Members of House Speaker Nancy Pelosi’s Capitol Police security detail had to bang on the door of her Washington, DC apartment to inform her that her husband, Paul Pelosi, had been brutally assaulted on the morning of 28 October.
Ms Pelosi revealed that her bodyguards first rang her doorbell, then when she didn’t answer, banged loudly on the door to her DC residence just past 5.00 am that day.
“So I run to the door and I was very scared — I see the Capitol Police, and they said we have to come in to talk to you," she said, according to an excerpt of an interview with CNN that was released by the network ahead of its 8pm airtime.
The House Speaker said her first thoughts upon seeing the police asking to speak with her were of her children and grandchildren — not her husband.
“I never thought it would be Paul because I knew he wouldn’t be out and about, shall we say,” she explained.
At one point in the interview she has to pause mid-sentence to collect her thoughts before continuing.
Ms Pelosi said the officers who woke her did not know much more about the attack other than it had happened, leaving her with no information on what had happened or what condition her husband was in.
At that time, we didn’t even know where he was or what his condition was," she told CNN. "We just knew there was an assault on him, in our home”.
Mr Pelosi’s alleged assailant, David DePape, has pleaded not guilty to a rash of state and federal charges stemming from the break-in and hammer assault on the 82-year-old investor.
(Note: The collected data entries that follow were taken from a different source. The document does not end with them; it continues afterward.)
Relaxed surfaces of Cu3Ge2La4O6 (P-3m1)

Miller indices refer to the conventional cell with roughly a = 4.0 Å, c = 17.6 Å. A slab's termination, or an adsorbate's site, needn't be the most stable one. Unless it was free, the lattice is the bulk crystal's, which may come from another functional.

A (0001) slab (Cu3Ge2La4O6), relaxed in r2SCAN with the first 5 atoms held:
15
Lattice="4.0054 0 0 -2.0027 3.4688 0 0 0 30.8385" pbc="T T F"
O 0 2.313 13.034
La 2.003 1.156 13.563
O 0 0 15.038
La 0 2.313 16.501
O 2.003 1.156 17.133
Ge 0 2.313 7.536
Cu 2.003 1.156 7.909
Cu 0 0 9.141
Ge 2.003 1.156 10.257
Cu 0 2.313 10.988
O 0 2.313 18.919
La 2.003 1.156 19.55
O 0 0 20.997
La 0 2.313 22.472
O 2.003 1.156 23.034
Relaxed point defects in Al3Li3Be2Mg2S10 (P21)

Each is one defect in a periodic cell, named by the atoms that it adds and removes. Nearby atoms may have rearranged, and its site needn't be the most stable one. Unless it was free, the lattice is the bulk crystal's, which may come from another functional.

One Mg vacancy (Al12Be8Li12Mg7S40, net moment 2 μB), relaxed in r2SCAN:
79
Lattice="7.7026 -6.1433 0.0434 7.7026 6.1433 0.0434 13.5696 0 16.2573" pbc="T T T"
S 5.67 -0.63 0.991
Li 5.8 -3.066 1.096
S 13.398 -0.632 1.126
Li 5.798 3.068 1.077
Al 9.75 -3.046 1.19
S 2.183 -0.786 1.182
Al 9.76 3.088 1.175
S 9.878 -0.787 1.292
S 11.544 -3.993 2.14
Be 3.934 0.025 2.092
Mg 7.748 0.006 2.197
Be 11.64 0.025 2.187
S 11.545 2.151 2.151
S 7.874 -3.677 2.3
Mg 15.485 0.005 2.266
S 7.878 2.469 2.291
S 11.723 -0.618 4.232
S 11.713 5.52 4.183
Be 7.78 -3.053 4.367
Mg 11.607 -3.072 4.382
S 7.689 -0.925 4.443
Be 7.787 3.085 4.371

According to court documents, San Francisco Police Department officers who arrived at the Pelosi family townhouse witnessed Mr DePape “wrenched” away a hammer over which he had been struggling with Mr Pelosi, then “lunged” at him before “striking” him in the head “with full force,” knocking him unconscious.
“Mr Pelosi remained unresponsive for about three minutes, waking up in a pool of his own blood,” a court filing from the San Francisco District Attorney’s office stated.